5 Promoting Social Sustainability at Organizational Level by ‘Mindful Change’

In this section, the concept of OM is re-conceptualized considering the aforementioned critical objections. In this regard, OM is conceived as a prerequisite of social sustainability at organizational level as it directs organizational awareness to the development and regeneration of organizations’ social resource base in continuous change.

5.1 The Re-Conceptualization of Organizational Mindfulness

In this paper, OM is re-conceptualized as organizations’ capacity of action to enable and regenerate a dynamic stability of organizations’ social resource base in volatile and unpredictable socio-economic environments. In this view, OM is closely linked to the perspective of social sustainability at organizational level. It is argued that OM, i.e. a mindful infrastructure and mindful change can facilitate the dynamic stability of organizations’ social resource base in dynamic and unpredictable environments.

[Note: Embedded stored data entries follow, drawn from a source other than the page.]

tetragonal Ag₂S₄SiSr (I4̄2m, #121) by DD-RSH-CAM with spin-orbit coupling -> theoretical excess of the smallest direct bandgap over the fundamental bandgap at the DD-RSH-CAM level 0.60 eV
orthorhombic SiTaV (Pnma, #62) by DFT-r2SCAN -> shear modulus μ 130 GPa, elastic modulus 326 GPa
monoclinic NbO₅Ti₄ (C2/m, #12) by DFT-r2SCAN -> ρ 5.54 g/cm3, signed distance to the hull of all other phases (positive above) 62 meV atom⁻¹, cohesive energy Ec 6.58 eV/atom, density of states at the Fermi energy 0.41 per eV per atom
hexagonal Ir₂NiSn₃Y₃ (P6̄2m, #189), no spin by DFT-r2SCAN -> formation energy per atom -0.84 eV/atom
cubic Cs₂GeI₆ (Fm3̄m, #225) by r2SCAN+rVV10 -> formation energy per atom -0.93 eV/atom
trigonal CCaLa₃ (P3̄m1, #164) by r2SCAN+rVV10 -> cell volume per atom 31.8 A^3/atom
orthorhombic Ba₂BeO₃ (Cmcm, #63) by DFT-r2SCAN -> formation energy per atom -2.79 eV/atom
Sr6Lu17AgO32 (Pm) by DFT-HSE06 -> ρ 8.86 g/cm3, signed distance to the hull of all other phases (positive above) 36 meV atom⁻¹
monoclinic CoSeTe (P2₁/c, #14) by DFT-r2SCAN -> site magnetic moment (max.) 1.16 Bohr magnetons, μ_0M_s 0.20 T, absolute DOS spin polarization at EF 100 %, min(E_non-FM) − EFM 55 meV per magnetic atom
Ni2SiO4 (Pnma) by r2SCAN+U -> ρ 4.89 g/cm3, signed distance to the hull of all other phases (positive above) -7 meV atom⁻¹ [observed: density = 4.923 g/cm³ (olivine, 298 K, X-ray)]
tetragonal Bi₃Sr₂ (I4/mmm, #139) by DFT-r2SCAN -> total magnetic moment per atom 0.00 Bohr magnetons per atom
Li4TeO5 (I4/m) by r2SCANh -> total magnetic moment per atom 0.00 Bohr magnetons per atom
stannite-type copper cobalt germanium sulfide by DFT-r2SCAN -> formation energy per atom -0.46 eV/atom
orthorhombic ErISe (Pmmn, #59) by DFT-PBE (remark: 4f moments left out) -> total magnetic moment per atom 0.00 Bohr magnetons per atom
tetragonal Gd₂NbPt₅Se (P4/nmm, #129) by DFT-r2SCAN -> site magnetic moment (max.) 7.02 Bohr magnetons, μ_0M_s 0.00 T, absolute DOS spin polarization at EF 0.0 %, min(E_non-FM) − EFM -4 meV per magnetic atom
BaYMn2O6 (Pmma) by DFT-PBE -> formation energy per atom -2.40 eV/atom
orthorhombic BO₃Sb (Pna2₁, #33) by r2SCAN+D4 -> ρ 4.40 g/cm3, signed distance to the hull of all other phases (positive above) 53 meV atom⁻¹
triclinic Fe₇O₈ (P1̄, #2) by r2SCAN+U -> formation energy per atom -1.47 eV/atom
Rb2CdO2 (Pbcn) by DFT-HSE06 -> theoretical smallest direct gap 2.71 eV
orthorhombic GaGe₂La₂ (Amm2, #38) by DFT-r2SCAN -> cell volume per atom 24.9 A^3/atom
tetragonal MnPdTi (P4/nmm, #129) by DFT-r2SCAN -> ρ 7.56 g/cm3, signed distance to the hull of all other phases (positive above) 25 meV atom⁻¹, cohesive energy Ec 4.42 eV/atom, density of states at the Fermi energy 0.52 per eV per atom
orthorhombic Co₃Ge₅La₂ (Ibam, #72), no spin by DFT-PBE -> ρ 7.69 g/cm3, cohesive energy Ec 4.80 eV/atom, density of states at the Fermi energy 0.84 per eV per atom
rhombohedral lithium beryllium phosphate (R3, #146) by DFT-r2SCAN -> formation energy per atom -2.70 eV/atom
RbKNaSb (P63mc) by HSEsol -> formation energy per atom -0.49 eV/atom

Calculated properties

| Formula | System | Method | Calculated VBM–CBM gap [eV] |
|---|---|---|---|
| Ru$_{3}$V | (111) film, ~9 Å thick, outermost Ru replaced by Ni | HSE06 | 0.00 |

Simulation summary

* InGa5PAs5 (P1): r2SCAN hole effective mass (harmonic mean over directions) 0.127 m_0, ΔH$_{mix}$ relative to Ga$_{6}$PAs$_{5}$ (Cm) and In$_{6}$PAs$_{5}$ (Cm) 15.08 meV per atom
{"compound": "RuOs2B6", "space_group": "Pmmn", "method": "DFT-r2SCAN", "rigidity modulus [GPa]": 184, "E [GPa]": 462}
{"compound": "Mg-Al compound MgAl3", "space_group": "P3m1", "method": "DFT-r2SCAN", "rigidity modulus [GPa]": 25, "E [GPa]": 67}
- Cu2Al3 (space group I4/mmm, no. 139): MACE-MPA-0 (machine-learned potential) C11 131.7 GPa, C12 91.23 GPa, C13 83.16 GPa, C33 118.9 GPa, C44 -10.45 GPa
- Fe3PtNi4 (space group Pmmm, no. 47), +1% uniaxial strain along [100]: WC density of states within about 0.2 eV of the Fermi energy 0.874 states/eV per atom, electron spin polarization in an energy window around E_F -56.65 %, largest atomic spin magnetic moment 2.845 μ_B
- Ti2FeRuCo2Al2 (space group P-4m2, no. 115): SevenNet-l3i5 (machine-learned potential) (remark: without LO-TO splitting) top zone-centre optical mode 344 cm-1
- Ag5Se2Cl (space group C2/m), +0.8% biaxial strain in the (001) plane: r2SCAN atomic volume 21.6 Å3/atom
- SnY4S7 (space group P-3m1): GLLB-SC hole eff. mass (directional harmonic avg.) 1.639 m₀
- Zr2CrMnCo2 (space group Cmcm, no. 63), -3% biaxial strain in the (100) plane: PBEsol calculated E_gap 0.00 eV
- PdSi4 (space group Ccce, no. 68): r2SCAN atomic volume 15.3 Å3/atom
- Ta5Au3 (space group P4/mmm, no. 123): MACE-MPA-0 (machine-learned potential) atomic volume 17.9 Å3/atom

Contrary to the original concept of OM, it is assumed that OM is not solely focused on unexpected events as a source of adversity. Rather, organizational awareness can be directed to unnoticed innovation potentials, either within organizations or in their environments. Moreover, OM is regarded as a core prerequisite of organizations’ innovation capacity: It promotes adaptive trust cultures that encourage employees to mobilize their local knowledge for innovation processes. Adaptive trust cultures can reduce organizations’ social vulnerability in reorganization processes and enhance or regenerate social integration at organizational level (Becke 2012).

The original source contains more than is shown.